◆ Excerpt
In considering, then, the training of the physicist no less than that of the practical engineer, it is necessary to keep two points steadily in view. The first is a full understanding of the primary laws which lie at the basis of all physical investigations, and the second is the ability to apply those laws to specific cases. Simple as are the laws and the methods of applying them, only those who have attempted to teach the subject know how difficult it is for even the best students to acquire a thorough working knowledge of them and how rare it is for the average student to solve the simplest problems when the latter are anything more than mere applications of results previously obtained. The ability to do this is usually obtained only by long practise, and the time at present devoted to acquiring the facility necessary for success is quite inadequate. To take a simple example. Most of the volumes on the calculus which are written solely for students of engineering and physics contain nothing more than the parts which are necessary to understand the mathematics used in solving physical problems. No thorough grasp of the subject is obtained in this way; the student obtains knowledge sufficient perhaps to understand what is presented to him in a finished form, but there is no margin left for independent work on problems which lie a little off the main track.

◆ The problem
According to the excerpt on the training of the physicist, by what means is the ability to solve the simplest problems usually obtained?

◆ Extracted entries
According to ML-r2SCAN+rVV10, a (100)-oriented KAg3Te2 surface (C2/m, #12) has an ionization potential of 4.02 eV.

According to ML-r2SCAN, the a-SiO2–ZrHf interface (remark: a learned potential made the glass; this method failed a lab check) has an effective work function of 3.69 eV.

At the ML-r2SCAN level, HfTi3Pd2Se6 (R3m, #160) shows a shear modulus of 30.0 GPa.

According to ML-r2SCAN with HSE06 band edges, F on the O site in SrSiO3 (I4/mcm, #140) (in the growth that favours it most) (remark: further charges may be stable) has a formation energy with Fermi level in mid gap of 0.07 eV.

According to ML-r2SCAN, the a-ZrO2–crystalline Zr3TiC4 interface, with 7 O/nm² at the interface (remark: a learned potential made the glass; this method failed a lab check) has an effective work function of 3.80 eV.

According to ML-r2SCAN+rVV10 with HSE06 band edges, Sm on the Mg site in MgCd4S5 (R3m, #160) (remark: further charges may be stable; 4f levels left out) has a transition level above valence band (+1/0) of 2.38 eV.

According to ML-r2SCAN, amorphous As79Al21 oxide (remark: a learned potential made the glass) has a predicted gap with tail states of 3.42 eV.

At the ML-r2SCAN level, LiGaS2 (I-42d, #122) shows a hole mass of 0.94 m_e.

At the ML-r2SCAN level, Sr3Mg2SiPt9 (P4mm, #99) shows a resistivity at 300 K of 16.5 μΩ cm.

At the ML-r2SCAN level, Sc2Si2S7 (P2_1/c, #14) shows a predicted band gap of 2.14 eV.

At the ML-r2SCAN level, RhTaO4 (Cmm2, #35) shows a shear modulus of 93 GPa.

At the ML-r2SCAN+rVV10 level, a-In14.9Ga11.4Sn8.3Zn4.7O60.7 (remark: a learned potential made the glass) shows a formation energy of -1.82 eV/atom.

At the ML-r2SCAN level, a neutral Ni vacancy in Ni2ZnGe (Fm-3m) (Ni-rich) shows a formation energy of -0.01 eV.

At the ML model of the study of adsorption in HSE06+D4 (starting from r2SCAN's structures) level, a (10-11)-oriented DyPdIn5 surface (P-6m2, #187) shows an adsorption energy of H by HSE06+D4 of -0.14 eV.

At the ML-r2SCAN+rVV10 level, the gold(110)/ML titanium trisulfide junction shows a unrelaxed work of separation of 0.79 J/m².

According to ML-r2SCAN+rVV10, the lead(111)/aluminum fluoride (10−10) interface (remark: this method failed a lab check) has a work of separation of 0.19 J/m².

At the ML-r2SCAN+rVV10 with HSE06 band edges level, the rhodium(100)/ML hafnium disulfide junction (remark: this method failed a lab check) shows an electron barrier of 0.60 eV.

At the ML-r2SCAN+rVV10 level, InGaSb2(100) [zincblende (110)]/bismuth scandate (010) (remark: this method failed a lab check) shows a work of separation of 0.73 J/m².

At the ML-r2SCAN level, a (10-11)-oriented Y2ZrO surface (P6_3/mmc, #194) shows a surface energy of 1.20 J/m2.

At the ML-r2SCAN+rVV10 with HSE06 band edges level, the lead(001)/calcium fluoride (111) interface shows an electron barrier of 3.69 eV.

At the ML-r2SCAN level, SrZr(AsO4)2 (C2/m, #12) shows a bulk modulus of 53 GPa.

At the ML-HSE06 + spin-orbit coupling level, a Si1−xGex (x = 0.34375)/gallium arsenide heterostructure grown on GaAs(001) (remark: this method failed a lab check) shows a hole barrier from the first layer into the second of 0.12 eV.

According to ML-DD-RSH-CAM, an Al self-interstitial in MgAl2O4 (Fd-3m, #227) (remark: further charges may be stable) has a transition level above valence band (+1/0) of 8.60 eV.

At the ML-r2SCAN+rVV10 level, Zr2Si2SbTe (I4mm) shows a bulk modulus of 104 GPa.

According to ML-r2SCAN+rVV10 with HSE06 band edges, R-3m TlBiS2(10-14) on Pnma LaAsTe(001) has a valence offset (film less substrate) of -0.53 eV.

According to ML-r2SCAN+rVV10, bilayer Sr(OH)2 (remark: this method failed a lab check) has a work of separation of 0.477 J/m².

At the ML-r2SCAN+rVV10 level, La2H6RhS6Br3 (C2/c, #15) shows an electron effective mass of 3.0 m_e.

At the ML-r2SCAN level, a (211)-oriented WTc2Sn surface (Fm-3m, #225) shows a work function of 4.30 eV.

According to ML-HSE06, FrSiON (Cmce) has a predicted band gap of 3.81 eV.

According to ML-r2SCAN+rVV10, TaRu(110)/antimony(0001) (remark: this method failed a lab check) has a work of separation of 2.09 J/m².

According to ML-r2SCAN+rVV10, BaCaLaAsO6 (P2_1, #4) has a predicted band gap of 4.44 eV.

According to ML-r2SCAN+rVV10, a-Y14.6Nb12.9Al7.3O65.2 (remark: a learned potential made the glass) has a density of 4.80 g/cm³.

Properties predicted by machine learning (not calculations):

[ML-RPBE] (100) orthorhombic BaGaNi surface (#62): adsorption energy of H by RPBE = -0.30 eV
[ML-r²SCAN] Al32AsN31 (P-43m) (remark: without LO-TO splitting): top optical phonon = 813 cm-1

Formula & Theory & n-type Schottky barrier height [eV] \\
\hline
Ni(111)/orthorhombic perovskite-structured LaInO3(100) stack & ML-r²SCAN+rVV10 with HSE06 band edges & 1.56 \\
RuAl(110) on ZnAl2O4(001) (spinel structure) & ML-r²SCAN+rVV10 with HSE06 band edges & 2.51 \\
Zr(0001)/fluorite-structured PbF2(110) stack & ML-r²SCAN+rVV10 with HSE06 band edges & 2.03 \\
Tl(0001)/rock salt-structured KCl(001) stack & ML-r²SCAN+rVV10 with HSE06 band edges & 2.54 \\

Estimates, from a fitted model

# ML-estimated band gap energy [eV]; ML-estimated volume per atom [Å³]; ML-estimated bulk modulus [GPa]
BaRu0.15Zr0.85O3 is 2.41 14.42 160
Bi1.04Sb0.96Se2.73S0.27 is 0.85 27.1 36
Pt0.25Pb0.75O2 is 1.27 12.99 150
Hg0.99Cd0.01S is 1.76 24.1 27
La1.99Eu0.01O2Se (P-3m1) is 3.77 20.5 90
Cd3N2 is 0.41 15.48 110
Si0.7Ti0.3O2 is 4.20 12.24 90
Zn0.42Pd0.58SeO3 is 2.46 14.35 37
Zn2ZrSe4 is 1.28 23.8 44
CuAlF4 is 4.75 11.82 72
Mo6Y2YbAs4S16 is 0.76 19.83 74
Cs3Sb6S10I is 1.93 30.3 19
Ca0.2Au0.8Cl3 (P21/c, #14) is 2.17 27.3 13
Cs6I4S is 3.83 47.9 12
Ga0.05Si0.95 is 0.99 20.5 90
AuBiSe2 is 0.40 24.8 62
Sm2Se0.25S0.75O2 is 3.73 17.86 120
KIn3Se5 is 2.09 30.0 21
ZnO0.96S0.04 is 3.18 12.30 140
CdCu2GeSSe3 is 1.50 22.2 66
Al0.8B0.2N is 5.91 9.71 220
GeZn2Se4 is 2.11 23.8 45
Br2Nb2MoO10 is 2.62 15.59 42
LaAg2O3 is 1.55 15.42 100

# A fitted model's guesses for materials that may not exist (not simulated directly)

Calculations on LiTaSiO₅ (space group C2/c, No. 15) with ML-r²SCAN yield an optical dielectric constant calculated with r2SCAN of 3.57.
Calculations on amorphous As₃₀Sb₃₁Se₃₁Te₈ with ML-r²SCAN+rVV10 (remark: a learned potential made the glass) yield a mass density of 5.29 g/cm³.
With ML-HSE, we obtain for CaMgTe2 (space group P21/c) a predicted energy band gap of 2.71 eV.
Calculations on the (0001) surface of Rh3Pd2 (space group R-3m) with ML-r²SCAN+rVV10 yield a surface energy σ of 1.82 J/m2.
With ML-r²SCAN, we obtain for the CaSi₂/GaAs(110) interface a γ_int of -0.34 J/m2.
With ML-r²SCAN, we obtain for a neutral Al vacancy (V_Al) in yttrium aluminum carbide (YAl₃C₃) (space group Pbca, No. 61) (Al-rich conditions) a defect formation enthalpy ΔH_f of 4.22 eV.
With ML-r²SCAN+rVV10, we obtain for the (011) surface of ZnFeW intermetallic (space group Fddd, No. 70) a surface energy σ of 2.66 J/m2.
Calculations on Ca17Be2Si6As10 (space group Pbca) with ML-r²SCAN yield a bulk modulus B of 51.1 GPa.
With ML-r²SCAN, we obtain for potassium platinum indium oxide (K₃PtIn₃O₈) (space group R3̄m, No. 166) a predicted energy band gap of 2.41 eV.
Calculations on Tb₆VMo₂Ru₉ intermetallic (space group R3m, No. 160) with ML-r²SCAN yield a plasma frequency of 3.04 eV.
With ML-r²SCAN, we obtain for the (110) surface of calcium lanthanum tin nitride (CaLa₂SnN) (space group P4/mmm, No. 123) a work function Φ of 2.25 eV.
With ML-r²SCAN, we obtain for Nb2P2AlSb (space group I-42d) (remark: without LO-TO splitting) a highest optical phonon frequency at Γ of 414 1/cm.
With ML-r²SCAN with HSE06 band edges, we obtain for the HfGe/O-terminated diamond(100) interface (remark: this method failed a lab check) a φ_Bn of 3.00 eV.
Calculations on Zr₆IrAu₅ intermetallic (space group Cmmm, No. 65) with ML-r²SCAN yield a formation energy per atom of -0.59 eV/atom.
With ML-r²SCAN+rVV10, we obtain for Cl₄H₁₂Br₄PtS₂ (space group P2₁/c, No. 14) an electron effective mass m* of 1.58 m_e.
Calculations on Si0.0625Ge0.9375/In0.375Ga0.625P on InP(001) with ML-HSE06 + spin-orbit coupling (remark: this method failed a lab check) yield a conduction band lineup (In₀.₃₇₅Ga₀.₆₂₅P measured from Si₀.₀₆₂₅Ge₀.₉₃₇₅) of 0.36 eV.
Calculations on the (211) surface of Ca2Cu2Pb (space group P4/mbm) with ML-r²SCAN yield a surface energy σ of 0.74 J/m2.
Calculations on W5Pt3C (space group P63/mcm) with ML-r²SCAN (remark: without LO-TO splitting) yield a highest optical phonon frequency at Γ of 625 1/cm.
With ML-r²SCAN, we obtain for amorphous Hf₀.₆₉La₀.₃₁O₁.₁₆₅N₀.₄₅₃ (remark: a learned potential made the glass) a zero-frequency dielectric constant of 23.5.
With ML-r²SCAN, we obtain for ScHf2MnCu2Al3 (space group P3m1) a plasma frequency of 2.01 eV.
With ML-r²SCAN, we obtain for RaLu2F8 (space group C2/m) a hole effective mass of 7.8 m_e.
With ML-HSE, we obtain for S on F's site in CaSr3F8 (space group Pm-3m) (remark: further charges may be stable) an E(0/1+) - E_VBM of 3.55 eV.
With ML-r²SCAN+rVV10, we obtain for Ra₂Zr₂Ag₂Te₃Mo₃O₂₂ (space group P1, No. 1) a shear modulus of elasticity of 30.4 GPa.
With ML-r²SCAN+rVV10, we obtain for barium magnesium selenide (BaMg₃Se₄) (space group P6₃/mmc, No. 194) (at T = 300 K) an isotopically pure κ_ph of 2.24 W/m·K.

Si4Ge4Te7Se7 [P-1] by ML-r²SCAN -> shear modulus 5.8 GPa
monoclinic Ag-Zn-Ca compound Ag8Zn2Ca [P2/m, monoclinic] by ML-r²SCAN -> ωp 6.32 eV
Mg3Mn3(AsO4)4 [P-1] by ML-r²SCAN+U -> B0 99 GPa
monoclinic Co2P2S6 [Pc, monoclinic], S vacancy (VS) by ML-DD-RSH-CAM (remark: further charges may be stable) -> donor level (0/+) above Ev 0.74 eV
tetragonal Ag8Ru8O27 (silver ruthenium oxide) [P-4m2, tetragonal], neutral O vacancy (VO), O-rich chemical potentials by ML-r²SCAN -> E_f 0.32 eV
orthorhombic Bi2Se2S [Pnnm, orthorhombic] by ML-r²SCAN+rVV10 -> isotropic average of the lattice thermal conductivity tensor at 300 K without isotopic disorder (phonon Boltzmann equation, r2SCAN meta-GGA) 1.23 W/(m·K)
hexagonal Bi3SbP4O16 [P6222, hexagonal] by ML-r²SCAN -> electron effective mass 1.82 m₀
amorphous 88.9TiO2–8.3Nb2O5–2.8Ta2O5 (mol%) by ML-r²SCAN (remark: a learned potential made the glass) -> low-frequency dielectric constant 30.6
orthorhombic SrAu2SnSe4 (strontium gold tin selenide) [C2221, orthorhombic] by ML-HSE06 -> estimated energy band gap 1.21 eV
CeGdCu2O2Se2 [P4mm], O vacancy by ML-DD-RSH-CAM (remark: further charges may be stable) -> donor level (0/+) above Ev 1.93 eV
Au(111) with a Bi3Se4(0001) overlayer by ML-r²SCAN+rVV10 (remark: this method failed a lab check) -> interfacial work of separation 0.92 J m-2
cubic YbIn3B (ytterbium indium boride) [Pm-3m, cubic], (111) slab by ML-r²SCAN+rVV10 -> surface energy per unit area 0.94 J m-2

Properties predicted by machine learning for known or invented materials:

Ag1 Mg14 Y1 (space group Fm3̄, cubic)
functional: ML-DFT-r2SCAN
interband ε2 (1.25 eV): 50.4

Ge8 Mn11 N1 Ta3 (space group Pmma, orthorhombic)
functional: ML-DFT-r2SCAN
interband ε2 (1.25 eV): 32.0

# Learned estimates of DFT results for possibly hypothetical materials (not first-principles results)

[ML-r2SCAN+D4] Bi1 I4 Li1 (C2/m): modulus of rigidity (G) = 7.4 GPa
[ML-r2SCAN+rVV10] Pm-3m ScPt3(100) on Fm-3m TaC(100) (remark: this method failed a lab check): ideal work of separation = 3.05 J m-2
[ML-r²SCAN] Mg2TiAl3Ga6Si8Ni4 (P1): modulus of rigidity (G) = 63 GPa
[ML-r²SCAN] TeSb2O6 (P21): estimated electronic band gap = 2.96 eV
[ML-r²SCAN] Ga3 Mg3 Pd2 Zn1 (C2): Drude plasma energy ħΩ_p = 5.20 eV
[ML-r2SCAN with HSE06 band edges] Co₂Si/BAs(001) (remark: this method failed a lab check): Schottky barrier height for electrons = 1.40 eV
[ML-r2SCAN+rVV10 with HSE06 band edges] Cmce P(010) on P63mc ZnO(0001)B, fit 2: valence band offset (P relative to ZnO) = 1.68 eV
[ML-r2SCAN+rVV10] As4 O16 P1 Sb3 (P-1) (remark: without LO-TO splitting): highest Γ-point phonon frequency = 1067 cm⁻¹
[ML-r²SCAN] amorphous Co₈₁Ti₁₀B₉ alloy (remark: a learned potential made the glass): energy of formation ΔEf = 0.01 eV atom⁻¹
[ML-r2SCAN+rVV10 with HSE06 band edges] P63/mmc WSe2(0001) on I-42d CuInS2(110): valence band offset (WSe₂ relative to CuInS₂) = 0.49 eV
[ML-HSE] InScS2 (P2/m): estimated electronic band gap = 0.97 eV
[ML-r2SCAN+rVV10 with HSE06 band edges] monolayer HfS2 on PtTe (remark: this method failed a lab check): Schottky barrier height for electrons = 0.28 eV
[ML-DD-RSH-CAM] Ag1 Te3 Y1 Zn1 (P-1), V_Ag center (remark: further charges may be stable): (0/1-) thermodynamic transition level above the valence band edge = 0.00 eV
[ML-r2SCAN+rVV10 with HSE06 band edges] tetragonal BaO₂(001)/rhombohedral RbHoS₂(10-14) heterojunction, fit 2 (remark: 4f levels left out): valence band offset (BaO₂ relative to RbHoS₂) = -0.90 eV
[ML-r²SCAN] La2Pt3Cu5 (Ibam): intrinsic resistivity at 300 K = 38.2 μΩ cm
[ML-HSE] Ca4 O5 Sr1 (C2/m), Gd_Ca center (remark: further charges may be stable; 4f levels left out): (1+/0) thermodynamic transition level above the valence band edge = 5.25 eV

Using terbium bromide (TbBr$_2$)? Its ML-estimated melting temperature T_m is 1022 kelvin.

Co3Fe3P4O16 in P2_1, (10-1) slab by ML-r2SCAN meta-GGA -> γ_surf 0.68 J/m2
Pt33Te31 in R3m, (02-21) surface by ML-r2SCAN+rVV10 -> γ_surf 0.72 J/m2
Au5Gd in Cmmm, (001) slab by ML-r2SCAN meta-GGA -> γ_surf 0.99 J/m2
InSeO3F in P-1, (-114) slab by ML-r2SCAN meta-GGA -> γ_surf 0.51 J/m2
HfCuP2 in P4/nmm, (103) surface by ML-r2SCAN meta-GGA -> γ_surf 1.17 J/m2
GaHfPd2 in P6_3/mmc, (0001) slab by ML-DFT (PBEsol) -> γ_surf 1.91 J/m2
MgY3C4 in Immm, (010) slab by ML-r2SCAN meta-GGA -> γ_surf 1.26 J/m2
Mn4Ge2Sb in R-3m, (0001) slab by ML-r2SCAN meta-GGA -> γ_surf 0.56 J/m2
Learned estimates of DFT results (not calculations):

* AlF7Si (Cc): ML-DFT-HSE06 high-frequency relative permittivity 1.86
* LaLi3N2 (Ibam): ML-r²SCAN and HSE06 high-frequency relative permittivity 5.61
* AuGaMg2S4 (I-42m): ML-DFT-r2SCAN high-frequency relative permittivity 5.42
* Ba3Fe2O6 (P2_1): ML-HSE06, on the structure from r²SCAN+U high-frequency relative permittivity 3.87
* K2Li2Ti2BeO7 (P-1): ML-DFT-r2SCAN high-frequency relative permittivity 3.03
* C26H20N2S6 (P1): ML-r²SCAN+rVV10 and HSE06 high-frequency relative permittivity 3.72
* GaBTe2As2S6 (I4mm): ML-DFT-HSE06 high-frequency relative permittivity 6.61
* C5H6N2OS (P2_1/c): ML-DFT-r2SCAN high-frequency relative permittivity 3.09
* Cu3LaS3 (P2_12_12_1): ML-DFT-r2SCAN electronic part of the relative permittivity at the r²SCAN level 9.3
* Al12NNa3O21 (Pbca): ML-DFT-r2SCAN electronic part of the relative permittivity at the r²SCAN level 2.73
* Br4FeK (Pnna): ML-r²SCAN+U+rVV10 and HSE06 high-frequency relative permittivity 3.19
* CsMgAsO4 (P21/c): ML-DFT-HSE06 high-frequency relative permittivity 2.44
* LiO2Sc (P2_1/c): ML-DFT-r2SCAN high-frequency relative permittivity 3.73
* AlPSe4 (C2/c): ML-r²SCAN and r²SCAN+rVV10 high-frequency relative permittivity 4.98
* BiF6Na (R-3): ML-DFT-r2SCAN high-frequency relative permittivity 2.08
* La2PdO4 (Cmce): ML-DFT-r2SCAN electronic part of the relative permittivity at the r²SCAN level 6.20
* Li4Ca3Ge2N6 (C2): ML-DFT-r2SCAN electronic part of the relative permittivity at the r²SCAN level 5.00
* V2Pt3S8 (Pbam): ML-DFT-r2SCAN high-frequency relative permittivity 13.8
* BaHK2Sb (P4/mmm): ML-DFT-r2SCAN high-frequency relative permittivity 6.45
* AlFe7Lu2NiO14 (P-1): ML-DFT-HSE06 high-frequency relative permittivity 4.92
* AlF4Ga3O4 (Ima2): ML-DFT-HSE06 high-frequency relative permittivity 2.80
* TlNa2Cl3·2H2O (C2/c): ML-DFT-r2SCAN high-frequency relative permittivity 2.81
* Y2ZnO4 (R3c): ML-DFT-HSE06 high-frequency relative permittivity 3.56
* CoF9Ni2Sc (C2/c): ML-DFT-HSE06 high-frequency relative permittivity 2.33
* K3O10PS2 (P2_1): ML-DFT-r2SCAN high-frequency relative permittivity 2.17
* InGa2As3 (Imm2): ML-r²SCANh high-frequency relative permittivity 11.0
* AlBaF9Ti (P4/m): ML-DFT-r2SCAN high-frequency relative permittivity 2.35
* Ca2HfTiReO8 (P-4): ML-DFT-r2SCAN electronic part of the relative permittivity at the r²SCAN level 6.15
* CFKO3Zn (P-6c2): ML-DFT-r2SCAN high-frequency relative permittivity 2.45
* KS2Sb (P2_1/c): ML-DFT-r2SCAN electronic part of the relative permittivity at the r²SCAN level 5.55
* F5InPd (Pm): ML-r²SCAN and HSE06 high-frequency relative permittivity 2.55
* IrSbSe (P2_13): ML-DFT-r2SCAN high-frequency relative permittivity 15.7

◆ Completed exercise
Only by long practise.